Leslie Sanford wrote:
I was wondering what the best practises are for stored procedures. Basically, I'm still struggling with a kind of code explosion that occurs when writing code that's related to the database. In the end, what I need to do is move data into and out of the database while sometimes performing transformations and doing error checking along the way. I've found over and over again that it takes a lot of code to do this.
Learn to use existing frameworks. Dynamic ones or generated static ones. Database code is often something that is very amenable to those types of implementations. Myself I have been write database layer code generators for years. Additionally other common functionality is easily assigned into the same layer generation types. For example one can generate field generation code that validates such things a existence, length and even pattern for use in things such as GUI code. Some of this is something that you are more likely to gain an advantage by learning to write your own code generators.
Leslie Sanford wrote:
I'm curious if stored procedures are a good way to abstract out of code such things as queries, inserts, updates, etc., and move them into the database itself.
Yes. For the same reason that one create any layer code - to abstract the user from the implementation.
Leslie Sanford wrote:
I'm finding that database programming is largely procedureal in nature, so I'm not finding my experience with Object Oriented programming and patterns to be of much use.
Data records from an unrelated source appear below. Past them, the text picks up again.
# Approximate values from a learned model for known or invented materials (not first-principles results)

| crystal | space group | functional | E_surf [J/m^2] |
|---|---|---|---|
| CaPd2Ga2 (001) | #123 | ML-DFT (r2SCAN) | 1.0 |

Estimates, from a fitted model

compound | ML-estimated mean atomic volume [Å³]
Fe0.66Cd0.34Se2 | 21
YH18C6S3Cl3O3 | 12.2
Br3Hg3Na7O5 | 19.5
AlSb0.85Bi0.15 | 29
Al2PdTb6 | 26
PdSe7Ta2 | 22
Cr2Li2O10Te | 12.9
NbH5C3Cl5O | 16.5
Ba6Cl4H2N2S4Tl | 25
Br6Cs2Ge (#150) | 35
Al2F12Mn | 11.8
TbAgSn | 24
BrH11SrC5O7S | 11.0
Bi2CuPdO6 | 13.0
AuClSe | 25
CoCrSe7Tb3 | 22
Zn0.07Ga0.93Sb0.99Te0.01 | 28
GdH5P4SB2O7 | 13.0
As2CuLaMg | 22
AsBaPt | 26
CCs3F3O2S | 23
TaO3 | 12.2
SrSn3PdRh | 22
MgNb2S0.4Se5.6 | 22
GeLa5Zn2 | 30
BrNa3O19TeV6 | 14.7
N9H7Cl2Mo | 11.8
EuMoHO5 | 12.8
Ge6Mg6Sm | 20
AsCrO3 (#62) | 11.3
GeKS4Sm | 26
Cl12Ir2Pt5 | 23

{"formula": "Zr6PtHf", "sg": "Pm-3", "case": "(211) surface", "xc": "ML-DFT (r2SCAN)", "E_vac − EF [eV]": 3.55}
{"compound": "orthorhombic RhVO₄", "space_group": "Cmm2", "method": "ML-r2SCAN+U", "bulk modulus B [GPa]": 230}
{"compound": "Mg6Be6Si3Ge3As16", "space_group": "P21/c", "method": "ML-r2SCAN+rVV10", "bulk modulus B [GPa]": 69}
Output of a DFT surrogate for real and hypothetical materials (not calculations)

Crystal & Space group & Functional & E_coh [eV per atom] \\
\hline
PtGeSb2 & P21/c & ML-r²SCAN+rVV10 & 4.26 \\
SrLa3SbTe3 & P-3m1 & ML-r²SCAN+rVV10 & 4.92 \\
Li3Zn2Al & P-3m1 & ML-DFT (r2SCAN) & 2.06 \\
NaBaKGeO4 & R3m & ML-DFT (r2SCAN) & 4.60 \\
Au5Bi2Sb2 & C2/m & ML-DFT (r2SCAN) & 2.99 \\
BaPdCuSc & Pmm2 & ML-DFT (r2SCAN) & 3.91 \\
LiAgPdF5 & C2/c & ML-DFT (r2SCAN) & 3.43 \\
Rb2Pt3S4 & Fmmm & ML-r²SCAN+rVV10 & 4.40 \\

# ML estimates for materials that may not exist (not simulated directly)

NaBa₂GaCl₆ [R3]; ML-hybrid DFT (HSE06); predicted E_g^dir (with SOC) 4.91 eV
LaSbO4 [I41/a]; ML-hybrid DFT (HSE06); predicted E_g^dir (with SOC) 4.63 eV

Relational databases have a very long and successful history. For a reason. So avoid the inclination to even attempt to make it OO. There are in fact ways to do that and it is unlikely that it will lead to positive versus negative results. You start with a data model. Then you use stored procs and the database layer to translate the relational model into an OO model. Just as you do with any other translational layer. As a final note don't get to wrapped up in where the "best" place is for business logic. As an example don't avoid uniqueness keys in the database simply because that is expressed as a business rule. The database can implement that just as well, and probably better for standard business cases, versus attempting it in the database layer.